David Davis, the Secretary of State for Exiting the European Union, gave little away yesterday in his first statement to the House of Commons on the process for Brexit. But he did say, “Access to the Single Market is not really up for grabs. It is there for everybody. There are many, many countries, many countries outside the European Union that do a better job, frankly, of exporting to the single market than we do, even without a trade arrangement. So of course we want to have access to the Single Market. We don’t need to be a member of it to do it.” His remarks betray his failure to grasp the nature of the Single Market and his failure to acknowledge the Single Market’s role in boosting trade in goods and services among its member-states.
Of course, non-EU member-states are free to export to the EU, but they have to contend with EU tariffs on goods and non-tariff barriers that make it hard to export services into the EU market. A Japanese car manufacturer exporting to the EU faces tariffs, which explains why Japanese car firms, such as Nissan and Toyota, (and their US competitors, Ford and General Motors) produce cars in the single market to circumvent these costs. Even if the UK succeeded in negotiating tariff-free access to the EU market (a big if, given that the EU demands Switzerland abide by freedom of movement rules in return for tariff-free access), exporters from the UK into the single market would still face rules of origin: the non-EU content of the goods would be subject to tariffs.
More crucially, the UK would lose access to much of the EU’s services market. The EU has been gradually reducing non-tariff barriers to services among its member-states by agreeing common regulatory standards or mutual recognition of standards. The UK has been perhaps the principal beneficiary of this; in 2015, 45 per cent of UK exports comprised of services and the EU is easily the most important market for them.

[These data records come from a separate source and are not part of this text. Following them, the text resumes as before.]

First-principles data

Y2Ni2Ga (space group #71) by r2SCAN → energy of formation -0.57 eV per atom
InGaTe2 (space group I4/mcm), -1.5% uniaxial strain along [100] by PBEsol → lattice constant c 6.697 Å, density 6.455 g/cm³, mean distance to the nearest neighbour 2.829 Å, shortest distance from Ga to its first shell of neighbours 2.655 Å, longest distance from Ga to its first shell of neighbours 2.655 Å, mean transverse strain 0.362 %
LuIr (space group #194) by PET-OMat-S (machine-learned potential) → bulk modulus 119 GPa
NbWMo3 (space group #63) by r2SCAN → energy of formation -0.09 eV per atom
Hf6Nb2CrIn3 (space group Cmmm) by MACE-MPA-0 (machine-learned potential) → bulk modulus 111 GPa
NbCoP (space group #189) by PBEsol (remark: without LO-TO splitting) → top optical phonon 409 cm⁻¹
ordered CdSe0.25Te0.75 (space group #65) by HSE06 → computed band gap 0.00 eV
Sn3PO4F3 (space group #1), on the lattice of Ge3PO4F3 by DSH → computed smallest direct gap 5.724 eV [experiment: unstrained Sn3PO4F3 (R3): band gap = 4.31 eV (powder, 295 K, diffuse reflectance)]
Al2B3P5 (space group #44) by HSE06 (remark: doubtful: it includes the strain energy of another functional's geometry) → energy of formation -0.39 eV per atom
gallium orthovanadate (GaVO4) (space group #227) by HSE06 → lowest optical phonon at the zone centre (negative if imaginary) 119.0 cm⁻¹
tricalcium tungstate (Ca3WO6) (space group #12) by HSE06 → computed smallest direct gap 4.623 eV
Tl2HgSiSe4 (space group #121) by HSE06 → computed smallest direct gap 1.470 eV
Ti4LiCu (space group #65) by HSE06 (remark: without LO-TO splitting) → top optical phonon 468 cm⁻¹
M-type yttrium orthotantalate, at 1.5 GPa by HSE06 → computed band gap 5.74 eV [experiment: YTaO4 (C2/c) at ambient pressure: band gap = 5.0 eV (transmittance)]
magnesium selenide (MgSe) (space group #36) by HSE06 → computed band gap 3.64 eV [experiment: MgSe (zinc blende, F-43m): band gap = 4.05 eV (300 K)]
InGaPAs (space group #160), -4.5% biaxial strain in the (0001) plane by LDA → energy relative to the unstrained cell 48.21 meV/atom, mean in-plane stress, positive in tension -7.763 GPa
RuPb4P4 (space group #1) by BLYP → volume 29.0 Å³ per atom
TiTaWMo (space group Cmm2) by r2SCAN → energy of formation -0.04 eV per atom
AlNbO4 (space group Cmmm) by SCAN → hole mass (harmonic mean over directions) 1.624 m_e
vanadium(IV) sulfide (VS2) (space group #160), -1.2% uniaxial strain along [1-100] by PBEsol+DMFT → largest lasting moment of a d shell in the paramagnet 0.447 μB, largest instantaneous moment of a d shell 1.803 μB, mass enhancement of the quasiparticles 1.459
Na2CdZn3AlGaS8 (space group #1) by MACE-MPA-0 (machine-learned potential) (remark: without LO-TO splitting) → top optical phonon 425 cm⁻¹
ordered TiSi0.5Ge1.5 (space group #5) by r2SCAN → volume 15.3 Å³ per atom
BaAgInGa2 (space group #44) by MACE-MPA-0 (machine-learned potential) → shear modulus (Hill average) 19.54 GPa, Young's modulus (Hill average) 50.21 GPa, Poisson's ratio (Hill average) 0.285, longitudinal speed of sound in a polycrystal 3.154 km/s, transverse speed of sound in a polycrystal 1.731 km/s, elastic Debye temperature 195.3 K
Sr3Sc2O6 (space group #139), -2.4% biaxial strain in the (001) plane by SevenNet-l3i5 (machine-learned potential) → volume 15.0 Å³ per atom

First-principles data

B3PW91 gives potassium sodium oxide (K$_{3}$NaO$_{2}$) in P$\bar{3}$m1 a mixing enthalpy with respect to P$\bar{3}$m1 Na$_{2}$O and P$\bar{3}$m1 K$_{2}$O of 8.779 meV atom⁻¹.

Compound & Space group & System & Theory & Remark & Result & experiment \\
\hline
ZnTe & F-43m & +3% shear strain between [110] and [001] & PBEsol & - & E(ε) − E(0) 2.534 meV/atom; shearing stress (τ) 0.970 GPa & - \\
2H-ScCuO2 & P63/mmc & +2% uniaxial strain along [0001] & HSE06 & - & calculated band gap Eg 3.67 eV & unstrained ScCuO2 (phase not stated): optical gap = 3.3 eV \\
Hf3TiGe2 & Fmm2 & - & HSE06 & - & atomic volume 18.6 Å^3/atom & - \\
B2 RuV & Pm-3m & under biaxial strain of -2% in the (111) plane & SCAN+rVV10 & - & atomic volume 12.9 Å^3/atom & unstrained RuV (Pm-3m): volume = 13.50 Å³/atom (diffraction) \\
Ga3PdSr & I4mm & - & PBEsol & - & atomic volume 20.0 Å^3/atom & - \\
CrNi2 & Immm & lattice fixed to that of MoNi2 & PBEsol & without LO-TO splitting & top zone-centre optical mode 232 1/cm & - \\
Co2Mg2O5Zn & Imm2 & - & r2SCAN & - & atomic volume 11.8 Å^3/atom & - \\
infinite-layer SrCuO2 & P4/mmm & +6.75% shear strain between [110] and [001] & PET-OMAD-S (machine-learned potential) & - & E(ε) − E(0) 9.081 meV/atom; shearing stress (τ) 3.406 GPa & - \\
According to DFT-HSE06, V_Si near the SiO₂/Si₀.₇₅Ge₀.₂₅(001) interface (Si₀.₇₅Ge₀.₂₅ pseudomorphic to Si) (3.3 Å from interface 2 on the Si₀.₇₅Ge₀.₂₅ side, at a site with 1 Ge and 3 Si nearest neighbours) (remark: one site in one model; shallow levels aren't counted; the defect moves or rebonds away from this site) has a stable charge across the gap of Si0.75Ge0.25 of -1 e.
At the DFT-r2SCAN level, an extra hydrogen atom in an interstitial position near the boundary between HfO₂/SiO₂ and the (001) face of Si₀.₇₅Ge₀.₂₅ strained to match silicon (bottom (001) Si₀.₇₅Ge₀.₂₅/SiO₂ interface #4, site 0.4 Å into Si₀.₇₅Ge₀.₂₅, 2-fold coordinated to Si at q = +1, 1-fold to Si at q = -1) (remark: one site in one model; shallow levels aren't counted; its depth differs with its charge) shows a stable charge across the gap of Si0.75Ge0.25 of -1 e.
r²SCAN predicts that Mg3Si4O10(O2) [Cc] has a magnetization M of 0.00 μ_B/atom. r2SCAN+U gives CuZnMoO5 [C2/m] a magnetization M of 0.00 μ_B/atom.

Calculated properties

r2SCAN, from the optical spectrum gives Cr4Na7O8 (space group P-3m1, #164) (wavelength: 633, thickness: 10) a Drude plasma frequency of 3.26 eV.

r2SCAN, from the optical spectrum predicts that Hf19N18 (space group R-3, #148) (wavelength: 633, thickness: 10) has a Drude plasma frequency of 4.24 eV.

r2SCAN, from the optical spectrum gives RaNbO3 (space group P63/mmc) a Drude plasma frequency of 2.50 eV.

r2SCAN, from the optical spectrum predicts that In2HgPtPd2 (space group Pmc21, #26) has a Drude plasma frequency of 6.30 eV.

r2SCAN, from the optical spectrum gives Ta3ScC4 (space group Pm-3m, #221) a Drude plasma frequency of 6.53 eV.

r2SCAN, from the optical spectrum gives KGa2F6 (space group Fm-3m) a Drude plasma frequency of 3.62 eV.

A graphic case in point is financial services: London is the Single Market’s financial hub, but it can only perform this role if Britain is in the Single Market; outside of it London-based firms with lose the right to sell their services unimpeded across the EU.
Davis is right to stress that the UK’s export performance is mediocre; and there is no shortage of supply-side failures to account for that, from poor infrastructure to weak skills. But he is plain wrong to contend that Single Market membership has no impact on UK trade with the rest of the EU. All the evidence suggests that the UK exports far more to the EU than can be explained by geographic proximity and income levels: the CER estimates that Britain’s membership of the Single Market has boosted British trade with the EU by 55 per cent. Were the UK to cede access to the Single Market, it would become a significantly less attractive place to manufacture goods to export to the EU, as the Japanese embassy made clear over the weekend. British services exports—which have risen two and a half times as fast as goods exports over the last 10 years, as exports of business and financial services have boomed, would inevitably take a significant hit.
Of course, Davis may be assuming that the UK will secure continued access to the bits of the single market that it likes—such as the single market for financial services—while opting out of the bits it doesn’t, such as free movement. But why would the other members-states agree to that? The single market is a package deal: it is all or nothing.